The fact that schools are employing technology certainly is no surprise. The most effective classrooms long have incorporated the latest devices in an attempt to engage students. Not all that long ago — OK, maybe it was a long time ago — that meant film strips that could show moving pictures without sound. How quaint. Today's classrooms have individual Internet connections right at each student's fingertips in the form of iPads or other tablet devices.

A recent article in The Columbian by reporter Tyler Graf pointed out some of the ways schools are incorporating iPads into their lesson plans. The La Center, Battle Ground, Vancouver and Washougal districts all use or have used iPads, with many schools expanding their programs this year.

"I think the whole electronic use thing gives kids more of a feeling that it's going to help them," said Camron Rowen, a seventh-grader at La Center Middle School.

While technology long has been used to support traditional methods in the classroom, the development of tablets can represent a huge leap in how students learn. Introduced in 2010, the iPad initially seemed like a ludicrous idea -- a laptop computer without the computing capability. But it quickly has expanded the horizons of learning at every level. La Center math teacher Mike Holland has students use the device to access a website called Khan Academy, which provides interactive tutorials that supplement his instruction.

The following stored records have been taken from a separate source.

DFT results

| compound | space group | theory | density of states within about 0.2 eV of the Fermi energy [states/eV per atom] |
|---|---|---|---|
| Nb3W2Mo | P2/m, no. 10 | r²SCAN+SOC | 0.618 |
Crystal; Symmetry; System; Method; Remark; Result
Mn3Pd12Sb; P4/mmm; neutral manganese-site vacancy (VMn) (site 1 of 2), calculated in a cell of 32 atoms; PBEsol+DMFT; -; "largest lasting moment of a d shell in the paramagnet 4.153 μB; largest instantaneous moment of a d shell 4.225 μB"
Fr4OCl2; I4/mmm; (100) surface, 5.8 Å film; DFT-HSE06; -; computed band gap 1.81 eV
Sr2MgBi2(100) surface; Cmc21; 9.7 Å thin film; DFT-r2SCAN; -; computed band gap 0.61 eV
NbMoS2Se2; Pmm2; neutral S vacancy (next to 2 Mo and 1 Nb), 24-atom cell; r²SCAN+D3(BJ); -; "mean outward shift of the defect site's first shell of neighbours 0.087 Å; largest shift of a host atom 0.353 Å"
ordered TaNbSe1.5S1.5; Pm; -; DFT-r2SCAN; -; bulk modulus 76 GPa
ordered InP0.6Sb0.4(100) surface; C2; 9.7 Å thin film; DFT (LDA); -; ionization potential 4.40 eV
ordered Sn0.5Ge0.25Si0.25(001) surface; P21/m; 20.9 Å slab, dangling bonds saturated with H; DFT-HSE06; -; computed smallest direct gap 0.868 eV
Zn3Al2Zr3N8; Cm; neutral Zr vacancy (site 2 of 2), 32-atom cell; DFT-PBEsol; -; "net spin moment of the cell 3.908 μB; largest spin moment on one atom 0.851 μB"
MoFe2Al; Fm-3m; -; DFT-PBEsol; not the ground state; computed band gap 0.00 eV
Co2AgCu(11-20) surface; R3m; 3.9 Å thin film; DFT-HSE06; -; computed band gap 0.00 eV
InBi4Se7; P-3m1; neutral native indium interstitial (In_i), 36-atom simulation cell, with respect to the elemental phases; r²SCAN+SOC; doubtful: it includes the strain energy of another functional's geometry; defect formation energy 0.54 eV
Ca3GeS4; Pmm2; tellurium on the sulfur site (TeS) (next to 2 Ca and 4 Ge), on 1 of 16 sublattice sites; DFT-HSE06; doubtful: it includes the strain energy of another functional's geometry; substitution energy 0.77 eV
Ca2Pd6As3(10-10) surface; P-62m; 18.9 Å thin film; HSEsol; -; density of states within about 0.2 eV of the Fermi level 0.215 states/eV per atom
RhCu4Zn5(110) surface; P4/mmm; 8.3 Å thin film; r²SCAN+SOC; -; work function 4.74 eV
ScSe2; C2/m; (001) surface, 5.2 Å film; DFT-HSE06; -; computed band gap 2.05 eV
ordered W0.75Mo0.25SSe0.5Te0.5; P3m1; neutral molybdenum on the selenium site (MoSe) (site 2 of 2), calculated in a cell of 36 atoms; DFT-PBEsol; doubtful: the moment doesn't fit the electron count, so bands are partly filled on this k-mesh; computed gap between filled and empty levels 0.000 eV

one Mo atom on free-standing pristine monolayer 1H-WSe2, at 6% biaxial tension was studied in HSE06+rVV10 on r2SCAN+rVV10 geometries (remark: not checked against measurements; may not be converged), where its penetration barrier through the sheet from the most stable site equals 3.68 eV.

Within HSE06+rVV10 on r2SCAN+rVV10 geometries, Rh adatom on free-standing 1H-MoS2 monolayer with a Mo monovacancy (remark: not checked against measurements; assumes that the spin changes freely; leaving the opening costs more) is found to have a penetration barrier through the sheet from the most stable site of 4.07 eV.

Within HSE06+rVV10 on r2SCAN+rVV10 geometries, single W atom on freestanding 1T-PtS2 monolayer with two S vacancies at nearest sites on opposite faces (remark: not checked against measurements; the empty opening is metastable; a lower state that displaces an atom of the sheet isn't counted) is found to have a penetration barrier through the sheet from the most stable site of 0.43 eV.

Within RPBE on r2SCAN+rVV10 geometries, Y adatom on freestanding O-doped divacancy graphene with 4 O atoms substituted at the vacancy edge (remark: not checked against measurements; leaving the opening costs more) is found to have a penetration barrier through the sheet from the most stable site of 1.91 eV.

one Y atom on free-standing pristine monolayer 1H-MoTe2 was studied in r2SCAN+rVV10 (remark: not checked against measurements; assumes that the spin changes freely), where its penetration barrier through the sheet from the most stable site equals 2.13 eV.

lone aluminum atom on a free-standing one-layer 1H-MoS2 membrane with a small pore of two neighbouring missing S columns was studied in r2SCAN+rVV10 (remark: not checked against measurements; leaving the opening costs more), where its penetration barrier through the sheet from the most stable site equals 1.25 eV.

one Zr atom on free-standing graphene with a divacancy whose 4 rim atoms are each terminated by one H was studied in rev-vdW-DF2 on r2SCAN+rVV10 geometries (remark: not checked against measurements; leaving the opening costs more; a lower state that displaces an atom of the sheet isn't counted), where its penetration barrier through the sheet from the most stable site equals 1.47 eV.

one Mo atom on substrate-free monolayer 1H-TaS2 with an isolated O_S point defect in the top S sublayer was studied in RPBE on rev-vdW-DF2 geometries (remark: not checked against measurements), where its penetration barrier through the sheet from the most stable site equals 2.79 eV.

Within rev-vdW-DF2 on r2SCAN+rVV10 geometries, one W atom on free-standing monolayer 1T-TiS2 with two S vacancies, one in each face and as close as they can be (remark: not checked against measurements; the empty opening is metastable; assumes that the spin changes freely; a lower state that displaces an atom of the sheet isn't counted) is found to have a penetration barrier through the sheet from the most stable site of 1.58 eV.

one Ag atom on free-standing graphene with a trivacancy was studied in r2SCAN+rVV10 (remark: not checked against measurements; leaving the opening costs more), where its penetration barrier through the sheet from the most stable site equals 1.21 eV.

Within rev-vdW-DF2 on r2SCAN+rVV10 geometries, one Sn atom on a substrate-free InSe single layer with an isolated Se vacancy in the uppermost Se plane (remark: not checked against measurements; assumes that the spin changes freely) is found to have a penetration barrier through the sheet from the most stable site of 1.98 eV.

one Hf atom on free-standing graphene with a divacancy whose 4 rim atoms each carry one H was studied in r2SCAN+rVV10 (remark: not checked against measurements; leaving the opening costs more; a lower state that displaces an atom of the sheet isn't counted), where its penetration barrier through the sheet from the most stable site equals 1.42 eV.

Calculated properties

With optB86b-vdW, we obtain for a 5-layer WSe2 slab with the stacking sequence AbA BcB AbA BaB AcA (site letters run upward through the stack, cations lowercase and anions uppercase) (remark: not checked against measurements) a lattice const. (fixed to the 1L value) of 3.297 Å, an interlayer binding energy Eb per interface of 24.98 meV/Å^2, an electrostatic potential difference (vacuum above minus vacuum below) of -50.7 mV and an out-of-plane 2D polarisation (positive upwards) of -0.449 pC/m.
Calculations on the reaction MoO(OH)Cl2* + H* → MoOCl2* + H2O* on Mo(110) with RPBE//rev-vdW-DF2 (remark: this method puts whole depositions too far uphill) yield a ΔE of reaction with adsorbates at infinite separation of 0.72 eV.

DFT results

ZnTe (space group P6422), +2.25% shear strain between [0001] and [1-100]; HSE06; calculated direct gap Eg,dir 1.274 eV; E(ε) − E(0) 1.245 meV/atom; σ_shear 0.678 GPa; vs observed: unstrained ZnTe (cubic, F-43m): band gap = 2.26 eV (300 K)
Ti2TaCu3 (space group Pmmm, no. 47), lattice fixed to that of Ti2TaAl3; r²SCAN-L; density of states N(E) averaged over approximately EF ± 0.2 eV 1.253 states/eV per atom
Sc3Zr3Ru3CuPt2 (space group Imm2); LDA (remark: doubtful: it includes the strain energy of another functional's geometry); mixing enthalpy with respect to F-43m ScZrRuPt and F-43m ScZrRuCu -13.04 meV/atom
NaZnSb (space group P63/mmc); PET-MAD-S 1.6 (machine-learned potential); mean atomic volume 25.8 A^3/atom; vs observed: NaZnSb (P4/nmm): volume = 24.61 Å³/atom (diffraction)
YAlF6 (space group Fm-3m, no. 225); r²SCAN; E_f -4.14 eV per atom
Cu3PSe4 (space group P-43m, no. 215); LDA; mean atomic volume 19.6 A^3/atom; vs observed: Cu3PSe4 (Pmn21): volume = 20.45 Å³/atom (diffraction)
BaSrZnF6 (space group Imm2, no. 44); r²SCAN; CBM effective mass 0.57 mₑ
Pt5Sn2 (space group P4/mmm); LDA (remark: doubtful: it includes the strain energy of another functional's geometry); E_f -0.36 eV per atom
ScVO4 (space group P2/c); r²SCAN+D3(BJ)-ATM (remark: without LO-TO splitting); maximum zone-center phonon frequency (no LO-TO splitting) 868 cm-1; vs observed: ScVO4 (I41/a): highest zone-centre phonon = 826.1 cm⁻¹ (powder, Raman)
Co2RhNi3Mg6 (space group Immm, no. 71), biaxially strained by -2% in the (001) plane; r²SCAN; density of states N(E) averaged over approximately EF ± 0.4 eV 0.609 states/eV per atom; E(ε) − E(0) 8.279 meV/atom; half-trace of the in-plane stress tensor (compression negative) -5.124 GPa
GaBr (space group C2/m); PET-OMAD-S+D3(BJ) (machine-learned potential) (remark: without LO-TO splitting); maximum zone-center phonon frequency (no LO-TO splitting) 321 cm-1
epsilon-FeSi-type NiSi; LDA; density of states N(E) averaged over approximately EF ± 0.2 eV 0.325 states/eV per atom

DFT results

Compound  Space group  Theory  Remark  ΔHf [eV atom⁻¹]  measured
TaMo2Se6  Cm  HSE06+D3(BJ)  doubtful: it includes the strain energy of another functional's geometry  -0.8  -
AlGa3Sb2As2  Amm2  DFT-r2SCAN  -  -0.3  -
Zn2SiO4  R-3  DFT-HSE06  doubtful: it includes the strain energy of another functional's geometry  -2.2  formation enthalpy -379.8 kcal/mol, or -2.353 eV/atom (willemite, 298 K)
TiNbAl  P63/mmc  DFT-PBEsol  -  -0.3  -
Pd6Au5Al  Immm  r2SCAN+SOC  doubtful: it includes the strain energy of another functional's geometry  -0.3  -
Pb4CdSe2Te3  Cm  DFT-r2SCAN  -  -0.5  -
ZrAgAl  Cmcm  DFT-PBEsol  -  -0.3  -
Ge2SnSiO8  P-1  DFT-PBEsol  -  -1.9  -
NiCu3Al3  R3m  optPBE-vdW  doubtful: it includes the strain energy of another functional's geometry  -0.2  -
BaAgBiTe3  P21/m  DFT-r2SCAN  -  -0.8  -
Sr4Zn4Bi3AsF4  I4mm  DFT-r2SCAN  -  -1.9  -
PbGe3  I-42d  vdW-DF3-opt1  doubtful: it includes the strain energy of another functional's geometry  0.2  -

First-principles data

DFT-PBEsol run on CrGeO4 [I4_1md], neutral vacant Ge site, calculated in a cell of 36 atoms finished: density of states within about 0.4 eV of the Fermi energy = 0.250 states/eV per atom, near-EF spin polarization = 82.99 %, total spin moment ms of the cell = 8 Bohr magnetons, highest spin moment of any atom = 1.774 Bohr magnetons
DFT-HSE06 run on In2SnBr2I2 [C2/m] finished: formation enthalpy = -0.68 eV atom⁻¹
DFT-PBEsol run on HgZn2Te3 [I-4m2], (100)-oriented surface, film thickness 8.8 Å finished: E_vac − E_CBM = 3.78 eV
r²SCAN+SOC run on HfZrCTe [P-3m1], (11-20)-oriented surface, film thickness 8.7 Å (remark: doubtful: it includes the strain energy of another functional's geometry) finished: specific surface energy = 1.63 J/m2
DFT-HSE06 run on Y5Sb3 [P6_3/mcm], neutral vacant Sb site, 32-atom simulation cell, Sb-rich chemical potentials (remark: doubtful: it includes the strain energy of another functional's geometry) finished: formation energy = 4.47 eV
N12 run on MgLaPd2 [R-3m], neutral vacant Pd site, calculated in a cell of 64 atoms finished: density of states within about 0.4 eV of the Fermi energy = 0.550 states/eV per atom
mBEEF run on SnGe2Te3 [P3m1] finished: calculated largest energy gap near the Fermi level = 0.513 eV, calculated energy gap between occupied and unoccupied states = 0.513 eV
HSE03 run on Zr5NbBC4 [C2/m] finished: volume = 13.9 Å³/atom
DFT-r2SCAN run on TaAs [I41md], Hf substituting for Ta, 1 in 18 finished: unit cell dimension a = 3.447 angstrom, c = 11.76 angstrom, mean distance between the dopant and its 6 nearest neighbours = 2.652 angstrom, volumetric strain based on volume per atom = 0.585 %
vdW-DF2 run on PbSnSSe [Cm], (010)-oriented surface, film thickness 6.3 Å finished: ionisation energy = 4.82 eV
MACE-MPA-0 (machine-learned potential) run on CrFePd3Pt3 [Amm2] finished: transverse wave speed cT in a polycrystalline solid = 2.501 km/s, ΘD (elastic) = 337.9 K
DFT-PBEsol run on Ni3Cu4 [C2/m] finished: density of states within about 0.2 eV of the Fermi energy = 0.935 states/eV per atom, near-EF spin polarization = -18.11 %, highest spin moment of any atom = 0.148 Bohr magnetons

Simulation summary

At the PBEsol level, Ga4N7Y3 in C2/m, no. 12 shows a V/N of 12 Å3/atom. According to PBEsol, CuAu-I ordered As2GaIn in P-4m2, no. 115 has a V/N of 25 Å3/atom. According to PET-OMat-S (machine-learned potential), Ti3SiO8 in C2/m (+0.8% biaxial strain in the (001) plane) has a V/N of 10 Å3/atom. At the PBE level, GeSn in Fmmm, no. 69 (+3% equibiaxial strain in (001)) shows a V/N of 25 Å3/atom. At the MACE-MPA-0 (machine-learned potential) level, GaInN2 in P3m1, no. 156 (-2.4% equibiaxial strain in (0001)) shows a V/N of 13 Å3/atom. At the r2SCAN level, Cr2N3Zr in I4/mmm, no. 139 (remark: not the ground state) shows a V/N of 10 Å3/atom. At the PBE level, AlAs4GaIn2 in P3m1, no. 156 shows a V/N of 27 Å3/atom. According to LDA, AuCdSb in P4/nmm, no. 129 (under 2 GPa) has a V/N of 23 Å3/atom. According to SevenNet-0 (machine-learned potential), NbO8TiV2 in Pmmm, no. 47 has a V/N of 11 Å3/atom. At the MACE-MPA-0 (machine-learned potential) level, 3R-CaSi2 in R-3m shows a V/N of 22 Å3/atom. When CaSi2 (P-3m1) is measured, the volume is 22.25 Å³/atom (diffraction). According to PBEsol, Te8WZr in P422, no. 89 has a V/N of 29 Å3/atom. At the PBEsol level, Ta6AlSiC4 in P-6m2 shows a V/N of 13 Å3/atom.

"One of the things that has always bothered me about the way we teach is that life doesn't present a page of fractions," Holland said. "The whole day is not one kind of problem. Everything is a different kind of problem. (Khan Academy) has a variety of problems, and that's more real."

The potential goes well beyond that. Author Lisa Guernsey, writing for Slate.com, recently described her experience observing a school in Zurich, Switzerland. "The tablets were intended to be used as video cameras, audio recorders, and multimedia notebooks of individual students' creations. . . . Instead of focusing on what was coming out of the iPad, they were focused on what was going into it." One assignment involved first-graders explaining what they understood about "systems," with one girl creating a digital flow chart to show how a book gets checked out from the library, taken home and then returned.

Guernsey stressed, however, that the key to success wasn't the iPads themselves, but the talent and the patience of the teachers. "Are American public schools ready to recognize that it's the adults and students around the iPads, not just the iPads themselves, that require some real attention?," she wondered. That will be crucial if the latest technology is to have a significant and lasting impact on U.S. schools. Many a fad has promised to alter the education system only to quickly disappear because of poor implementation.

Still, tablets hold potential, and not only for young students. At the college and high school level, the ability to download entire text books onto a device could help stem the ever-rising costs of such books -- and the need to lug around a 50-pound backpack.

The educational system in this country frequently serves as a punching bag for critics. But in many, many ways — as reflected by the use of iPads in classrooms — it's better than ever.